▶ [PROBLEM DESCRIPTION] Return only the stretch of the material below that begins with the line containing "manganese titanium nitride" and ends with the line containing "hafnium cobalt phosphide", exactly; both of those lines belong to it.
TASK MATERIAL section start
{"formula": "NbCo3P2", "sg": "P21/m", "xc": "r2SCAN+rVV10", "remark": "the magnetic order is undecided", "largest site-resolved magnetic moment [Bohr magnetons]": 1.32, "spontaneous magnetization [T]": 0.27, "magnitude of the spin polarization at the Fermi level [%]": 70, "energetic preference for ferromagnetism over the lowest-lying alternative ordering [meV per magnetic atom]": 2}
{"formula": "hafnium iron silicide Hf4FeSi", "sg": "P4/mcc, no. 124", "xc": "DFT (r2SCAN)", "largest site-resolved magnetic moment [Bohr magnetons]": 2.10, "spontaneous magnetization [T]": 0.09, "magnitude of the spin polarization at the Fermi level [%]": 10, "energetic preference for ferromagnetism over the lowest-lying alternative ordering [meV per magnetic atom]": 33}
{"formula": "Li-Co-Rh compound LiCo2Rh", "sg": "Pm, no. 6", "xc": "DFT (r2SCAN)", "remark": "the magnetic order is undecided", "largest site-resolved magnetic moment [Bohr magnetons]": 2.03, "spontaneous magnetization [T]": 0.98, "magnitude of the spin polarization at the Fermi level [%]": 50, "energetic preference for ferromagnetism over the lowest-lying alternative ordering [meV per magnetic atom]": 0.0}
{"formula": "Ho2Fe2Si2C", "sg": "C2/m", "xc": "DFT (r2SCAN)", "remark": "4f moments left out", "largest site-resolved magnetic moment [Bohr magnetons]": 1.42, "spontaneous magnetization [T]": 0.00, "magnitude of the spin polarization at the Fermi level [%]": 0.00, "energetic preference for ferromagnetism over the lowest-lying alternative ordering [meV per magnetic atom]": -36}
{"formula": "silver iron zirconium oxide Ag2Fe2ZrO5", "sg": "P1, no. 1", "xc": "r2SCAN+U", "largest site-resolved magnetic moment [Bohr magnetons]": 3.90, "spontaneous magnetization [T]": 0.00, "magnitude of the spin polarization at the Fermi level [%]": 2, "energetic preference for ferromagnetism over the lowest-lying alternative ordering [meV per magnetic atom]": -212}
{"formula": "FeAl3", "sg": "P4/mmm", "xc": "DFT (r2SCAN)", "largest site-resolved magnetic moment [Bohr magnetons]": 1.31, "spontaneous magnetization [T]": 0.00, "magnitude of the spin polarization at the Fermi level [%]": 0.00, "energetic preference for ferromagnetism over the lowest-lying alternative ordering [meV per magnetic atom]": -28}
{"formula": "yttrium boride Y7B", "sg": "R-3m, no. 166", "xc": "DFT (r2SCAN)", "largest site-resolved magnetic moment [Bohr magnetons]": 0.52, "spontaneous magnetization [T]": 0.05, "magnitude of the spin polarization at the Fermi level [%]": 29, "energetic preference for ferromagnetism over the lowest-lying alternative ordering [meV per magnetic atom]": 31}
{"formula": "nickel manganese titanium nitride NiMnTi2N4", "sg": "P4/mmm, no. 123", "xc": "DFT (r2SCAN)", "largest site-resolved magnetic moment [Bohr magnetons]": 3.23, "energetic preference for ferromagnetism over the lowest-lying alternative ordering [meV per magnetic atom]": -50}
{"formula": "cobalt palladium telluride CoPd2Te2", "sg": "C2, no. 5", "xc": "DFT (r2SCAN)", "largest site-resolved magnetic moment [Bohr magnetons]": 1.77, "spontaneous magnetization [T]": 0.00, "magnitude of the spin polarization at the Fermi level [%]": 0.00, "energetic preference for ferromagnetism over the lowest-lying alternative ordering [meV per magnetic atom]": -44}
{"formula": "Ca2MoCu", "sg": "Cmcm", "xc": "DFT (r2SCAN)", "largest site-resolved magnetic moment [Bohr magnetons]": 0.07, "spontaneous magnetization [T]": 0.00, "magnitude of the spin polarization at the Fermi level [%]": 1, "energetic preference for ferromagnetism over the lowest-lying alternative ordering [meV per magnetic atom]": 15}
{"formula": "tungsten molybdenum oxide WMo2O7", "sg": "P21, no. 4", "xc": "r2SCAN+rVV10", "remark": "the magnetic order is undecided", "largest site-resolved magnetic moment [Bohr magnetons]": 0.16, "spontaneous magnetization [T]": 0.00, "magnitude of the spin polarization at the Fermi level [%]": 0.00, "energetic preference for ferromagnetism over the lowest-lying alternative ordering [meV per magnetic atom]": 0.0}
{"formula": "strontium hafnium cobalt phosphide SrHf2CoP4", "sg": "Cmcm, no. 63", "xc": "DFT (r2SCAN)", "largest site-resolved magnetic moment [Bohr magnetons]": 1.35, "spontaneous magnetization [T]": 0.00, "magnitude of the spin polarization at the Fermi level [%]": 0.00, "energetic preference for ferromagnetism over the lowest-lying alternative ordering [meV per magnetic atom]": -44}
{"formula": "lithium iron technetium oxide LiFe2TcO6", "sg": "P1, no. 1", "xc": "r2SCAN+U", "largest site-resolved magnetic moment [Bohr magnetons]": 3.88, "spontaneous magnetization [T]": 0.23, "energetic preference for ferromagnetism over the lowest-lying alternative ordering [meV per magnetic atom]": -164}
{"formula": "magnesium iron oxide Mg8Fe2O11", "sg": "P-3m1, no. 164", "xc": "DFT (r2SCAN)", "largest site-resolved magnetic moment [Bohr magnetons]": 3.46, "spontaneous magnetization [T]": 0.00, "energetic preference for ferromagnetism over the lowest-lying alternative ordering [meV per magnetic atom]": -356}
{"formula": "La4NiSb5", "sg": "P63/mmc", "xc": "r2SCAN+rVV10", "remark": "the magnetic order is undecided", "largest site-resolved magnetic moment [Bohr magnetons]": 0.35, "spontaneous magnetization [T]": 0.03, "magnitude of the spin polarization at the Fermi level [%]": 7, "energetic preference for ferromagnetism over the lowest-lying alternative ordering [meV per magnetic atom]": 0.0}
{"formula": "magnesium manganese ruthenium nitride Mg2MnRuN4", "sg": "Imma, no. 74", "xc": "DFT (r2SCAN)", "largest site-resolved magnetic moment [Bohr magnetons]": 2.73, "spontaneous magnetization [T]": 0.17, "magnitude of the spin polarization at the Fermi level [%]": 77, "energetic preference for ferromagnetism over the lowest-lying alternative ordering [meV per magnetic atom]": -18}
TASK MATERIAL section end
TASK MATERIAL section start
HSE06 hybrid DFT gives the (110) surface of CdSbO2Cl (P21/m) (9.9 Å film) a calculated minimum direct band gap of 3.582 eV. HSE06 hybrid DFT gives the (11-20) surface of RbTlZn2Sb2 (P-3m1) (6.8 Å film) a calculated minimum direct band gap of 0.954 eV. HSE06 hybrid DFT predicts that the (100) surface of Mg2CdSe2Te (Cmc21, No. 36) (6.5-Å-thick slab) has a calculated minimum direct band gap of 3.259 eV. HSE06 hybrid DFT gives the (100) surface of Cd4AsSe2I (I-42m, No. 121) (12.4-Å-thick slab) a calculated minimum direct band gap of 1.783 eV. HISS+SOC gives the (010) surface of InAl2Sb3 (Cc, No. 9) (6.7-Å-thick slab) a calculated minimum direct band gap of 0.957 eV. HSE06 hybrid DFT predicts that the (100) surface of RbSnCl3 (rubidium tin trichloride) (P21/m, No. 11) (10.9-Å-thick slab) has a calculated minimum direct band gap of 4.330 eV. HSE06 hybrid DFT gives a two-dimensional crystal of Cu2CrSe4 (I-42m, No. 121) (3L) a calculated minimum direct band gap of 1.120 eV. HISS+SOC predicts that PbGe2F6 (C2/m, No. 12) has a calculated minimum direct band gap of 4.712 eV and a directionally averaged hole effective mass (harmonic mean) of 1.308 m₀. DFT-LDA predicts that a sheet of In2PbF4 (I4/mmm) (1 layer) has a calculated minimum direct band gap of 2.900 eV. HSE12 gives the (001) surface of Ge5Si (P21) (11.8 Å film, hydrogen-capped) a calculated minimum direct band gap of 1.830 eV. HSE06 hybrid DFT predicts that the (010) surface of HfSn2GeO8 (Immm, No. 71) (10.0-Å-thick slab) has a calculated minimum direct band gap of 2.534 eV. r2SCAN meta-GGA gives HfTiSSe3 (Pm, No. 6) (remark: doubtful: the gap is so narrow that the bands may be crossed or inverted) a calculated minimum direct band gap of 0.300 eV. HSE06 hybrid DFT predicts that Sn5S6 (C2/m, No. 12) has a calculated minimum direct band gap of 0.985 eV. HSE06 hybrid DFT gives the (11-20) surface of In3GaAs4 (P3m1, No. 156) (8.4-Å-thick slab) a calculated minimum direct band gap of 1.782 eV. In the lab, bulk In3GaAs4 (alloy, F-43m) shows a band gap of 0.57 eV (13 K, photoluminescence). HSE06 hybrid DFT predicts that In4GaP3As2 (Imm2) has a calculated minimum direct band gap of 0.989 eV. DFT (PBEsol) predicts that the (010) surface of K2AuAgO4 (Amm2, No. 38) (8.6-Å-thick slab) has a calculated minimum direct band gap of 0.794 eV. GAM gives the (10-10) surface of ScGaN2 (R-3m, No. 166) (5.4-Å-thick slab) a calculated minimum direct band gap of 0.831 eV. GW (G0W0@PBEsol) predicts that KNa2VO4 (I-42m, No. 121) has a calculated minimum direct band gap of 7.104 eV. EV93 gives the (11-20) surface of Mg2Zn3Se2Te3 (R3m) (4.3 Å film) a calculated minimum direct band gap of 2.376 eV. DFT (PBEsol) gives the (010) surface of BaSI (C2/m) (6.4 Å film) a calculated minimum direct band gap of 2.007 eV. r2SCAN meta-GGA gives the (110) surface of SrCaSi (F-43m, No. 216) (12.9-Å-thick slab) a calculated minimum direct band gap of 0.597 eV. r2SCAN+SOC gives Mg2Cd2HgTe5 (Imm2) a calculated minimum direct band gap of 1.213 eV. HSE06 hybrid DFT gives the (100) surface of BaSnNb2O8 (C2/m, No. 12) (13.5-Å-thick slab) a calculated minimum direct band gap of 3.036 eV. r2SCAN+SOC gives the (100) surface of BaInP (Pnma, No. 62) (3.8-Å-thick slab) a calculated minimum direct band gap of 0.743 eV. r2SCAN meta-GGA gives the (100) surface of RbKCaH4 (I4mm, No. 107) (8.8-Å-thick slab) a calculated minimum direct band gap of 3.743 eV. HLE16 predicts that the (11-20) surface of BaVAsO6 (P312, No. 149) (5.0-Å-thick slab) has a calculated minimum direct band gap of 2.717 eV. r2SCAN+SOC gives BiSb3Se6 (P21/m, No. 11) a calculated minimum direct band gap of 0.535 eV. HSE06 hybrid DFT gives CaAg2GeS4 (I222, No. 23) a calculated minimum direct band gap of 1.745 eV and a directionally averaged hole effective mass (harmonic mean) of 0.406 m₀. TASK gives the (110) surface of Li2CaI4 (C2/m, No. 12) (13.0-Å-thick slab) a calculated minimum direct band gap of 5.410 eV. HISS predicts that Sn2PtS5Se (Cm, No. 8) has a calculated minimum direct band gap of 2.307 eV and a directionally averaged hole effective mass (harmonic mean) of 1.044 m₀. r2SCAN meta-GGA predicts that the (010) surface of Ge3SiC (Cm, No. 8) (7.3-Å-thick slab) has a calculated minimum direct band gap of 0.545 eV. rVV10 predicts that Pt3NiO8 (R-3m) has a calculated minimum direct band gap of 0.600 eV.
TASK MATERIAL section end
▶ [SOLUTION FOR THIS TASK]
{"formula": "nickel manganese titanium nitride NiMnTi2N4", "sg": "P4/mmm, no. 123", "xc": "DFT (r2SCAN)", "largest site-resolved magnetic moment [Bohr magnetons]": 3.23, "energetic preference for ferromagnetism over the lowest-lying alternative ordering [meV per magnetic atom]": -50}
{"formula": "cobalt palladium telluride CoPd2Te2", "sg": "C2, no. 5", "xc": "DFT (r2SCAN)", "largest site-resolved magnetic moment [Bohr magnetons]": 1.77, "spontaneous magnetization [T]": 0.00, "magnitude of the spin polarization at the Fermi level [%]": 0.00, "energetic preference for ferromagnetism over the lowest-lying alternative ordering [meV per magnetic atom]": -44}
{"formula": "Ca2MoCu", "sg": "Cmcm", "xc": "DFT (r2SCAN)", "largest site-resolved magnetic moment [Bohr magnetons]": 0.07, "spontaneous magnetization [T]": 0.00, "magnitude of the spin polarization at the Fermi level [%]": 1, "energetic preference for ferromagnetism over the lowest-lying alternative ordering [meV per magnetic atom]": 15}
{"formula": "tungsten molybdenum oxide WMo2O7", "sg": "P21, no. 4", "xc": "r2SCAN+rVV10", "remark": "the magnetic order is undecided", "largest site-resolved magnetic moment [Bohr magnetons]": 0.16, "spontaneous magnetization [T]": 0.00, "magnitude of the spin polarization at the Fermi level [%]": 0.00, "energetic preference for ferromagnetism over the lowest-lying alternative ordering [meV per magnetic atom]": 0.0}
{"formula": "strontium hafnium cobalt phosphide SrHf2CoP4", "sg": "Cmcm, no. 63", "xc": "DFT (r2SCAN)", "largest site-resolved magnetic moment [Bohr magnetons]": 1.35, "spontaneous magnetization [T]": 0.00, "magnitude of the spin polarization at the Fermi level [%]": 0.00, "energetic preference for ferromagnetism over the lowest-lying alternative ordering [meV per magnetic atom]": -44}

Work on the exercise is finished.